In the process of bending 180-degree-radius U-bends, the springback is so great that the only type of steel tooling that works is a cam action die, or a rocker die. Unless the production volume is big, however, this type of tooling can become expensive. An alternative for lower production volumes is the urethane U pad. These pads are designed to overbend up to 20 degrees past the 180-degree arc length of the finished parts.

Radius U-bending square pads are available in sizes designed to fit in standard steel C channels, with a relief hole molded through the pad (see Figure 4). The molded U-shaped grooves of various sizes are designed so that at the bottom of the stroke, the sides of the U-groove overbend the sheet metal by up to 10 degrees on each side:

• 2-¹⁄₄-in. square pads have molded radii of ¹⁄₈ , ¹⁄₁₆ , ³⁄₁₆ , ¹⁄₄ , and ³⁄₈ .
• 3-in. square pads have a molded ½-in. radius.
• 5-in. square pads have molded radii of ¾ and 1 in.
• For radii of more than 1 in. and up to 3 in., three sizes of radius U-bending pads are used.

Large-radius U-bend Bump Forming

Figure 5 A typical three-hit, 180-degree bump forming operation is shown here.

Springback in a larger-radius bend can be more severe than in a small-radius bend. The radius on the punch may have to be considerably smaller than the radius on the part. If the arc length of the formed part is small enough to be formed in one wrap on the arc length of the punch, the part can be formed in one hit.

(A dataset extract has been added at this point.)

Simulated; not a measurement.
{"formula": "NiPd3Sb8", "space_group": "R-3", "property": "optical response and colour of a metal", "method": {"name": "r²SCAN", "program": "dft", "known_error": "In our tests on 21 metals, its reflectance near 633 nm missed the measured one by 4 percentage points in the median, but by 19 to 28 in copper, TiN and AuAl₂, and in an earlier test by 38 in VN."}, "notes": ["The spectrum is that of independent particles, without local fields or spin–orbit coupling. The free electrons' damping isn't calculated, but taken as 0.1 eV. The transitions between bands are smeared by 0.1 eV, and their lifetimes, which would smooth peaks and dips, are left out.", "A reflectance is a flat surface's at normal incidence, and the colour is that of its mirror reflection in daylight. They and ε are means over polarisations. The film is free-standing and has that mean ε, and the sunlight is AM1.5G. The sphere is far smaller than the wavelength, and a value for a range is a mean over photon energy.", "The lowest plasmon is taken as the first energy at which ε₁ rises through zero with an ε₂ under 2, or under 5 if that zero is sharp. The strongest peak of energy loss can lie far higher. Over 8 eV ε₁ often grazes zero, so the plasmon can be many eV wide, and another zero could have counted. Its energy hasn't been tested against measurement."], "structure": {"cell": {"a": 9.124, "c": 11.235}, "sites": [["Ni", "3a", 0, 0, 0], ["Pd", "9e", 0.5, 0, 0], ["Sb", "6c", 0, 0, 0.3744], ["Sb", "18f", 0.0022, 0.2439, 0.1215]], "relaxed_in": "r²SCAN", "starting_structure": "a guess, made by putting other elements into another crystal's structure, and relaxing or resizing it with learned potentials"}, "values": {"unscreened_plasma_energy_of_free_electrons_eV": 2.87, "polarisation_of_plasmon_and_onset": "none, as they are those of the mean ε", "lowest_plasmon_eV": 16.24, "interband_onset_eV": null, "reflectance_percent": {"450 nm": 65, "550 nm": 63, "633 nm": 65, "650 nm": 64}, "permittivity_at_633_nm": {"ε1": -2.1, "ε2": 40}, "interband_ε2": {"0.5 eV": 38, "0.75 eV": 36, "1 eV": 43, "1.25 eV": 49, "1.5 eV": 42, "2 eV": 38, "3 eV": 19, "5 eV": 5.6}, "plasmonic_quality_−ε1/ε2_at_633_nm": 0.05, "colour_CIELAB": {"L*": 84, "a*": 1, "b*": -1, "C*": 1}, "sunlight_absorbed_by_an_opaque_piece_percent": 37, "daylight_through_a_10_nm_film_percent": 12, "width_of_hyperbolic_range_eV": 0.0, "absorption_of_a_small_sphere_in_water_um2_per_um3": {"400 to 700 nm": 9.5, "700 to 1350 nm": 2.8}, "mean_interband_ε2_from_800_to_2500_nm": 42}, "ground_state": {"method": "r²SCAN", "program": "dft", "energy_above_hull_meV_per_atom": 13, "magnetic_order": "none"}, "notes_on_the_results": {"notes": ["The mean ε₁ first rises through zero at 0.39 eV, but with an ε₂ of 46 that is too damped to count as a plasmon. The lowest zero that is sharp, or has little loss, is the plasmon at 16.24 eV.", "Up to 8 eV, the mean ε₂ of the transitions between bands has a local peak of 49 at 1.2 eV. It is already over 1 at 0.3 eV, the lowest energy that is looked at, so no onset is given. A clear window, in which it stays under 1 just above the plasmon, is looked for only where the plasmon lies under 5 eV.", "At 633 nm, depending on the polarisation, it reflects 66% across c and 63% along c, a contrast of 3 points.", "The absorption of a small sphere of it in water has no strong, clear peak between 0.5 and 5 eV, but rises to 92 μm² per μm³ by 5 eV. The sphere's plasmon needs ε₁ near −3.5 and a small ε₂."]}, "run_times": {"this_property": ["r²SCAN single point with independent-particle optics (12 atoms, 250 k-points, 196 bands, k·p interpolation between the k-points): 2.3 min on 4 vCPUs (AMD EPYC)."]}}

If the arc length on the punch is not large enough because of size or tonnage constraints, the part may have to be formed by bump forming in several hits. The arc length of the part to be formed divided by the arc length of the punch determines the minimum number of hits required. For radii larger than 3 in. and for high-tensile metals with high springback rates, three or more hits usually are needed to make a U-shaped bend (see Figure 5).

An odd number of hits works well. As an example, if five hits were required, two would be made in the back of the formed area, two would be made from the front of the arc length, and the final hit would be made in the centerline of the arc.

Conclusion

Urethanes can be used not only for press brake radius bending but also for such applications as bulging and pressure pad forming used to make metal ceiling panels. Selecting the proper pad type for the amount of deflection required to do the forming is important. In forming prepolished, prepainted, or precoated sheet stock, urethanes work as well as any tooling system available.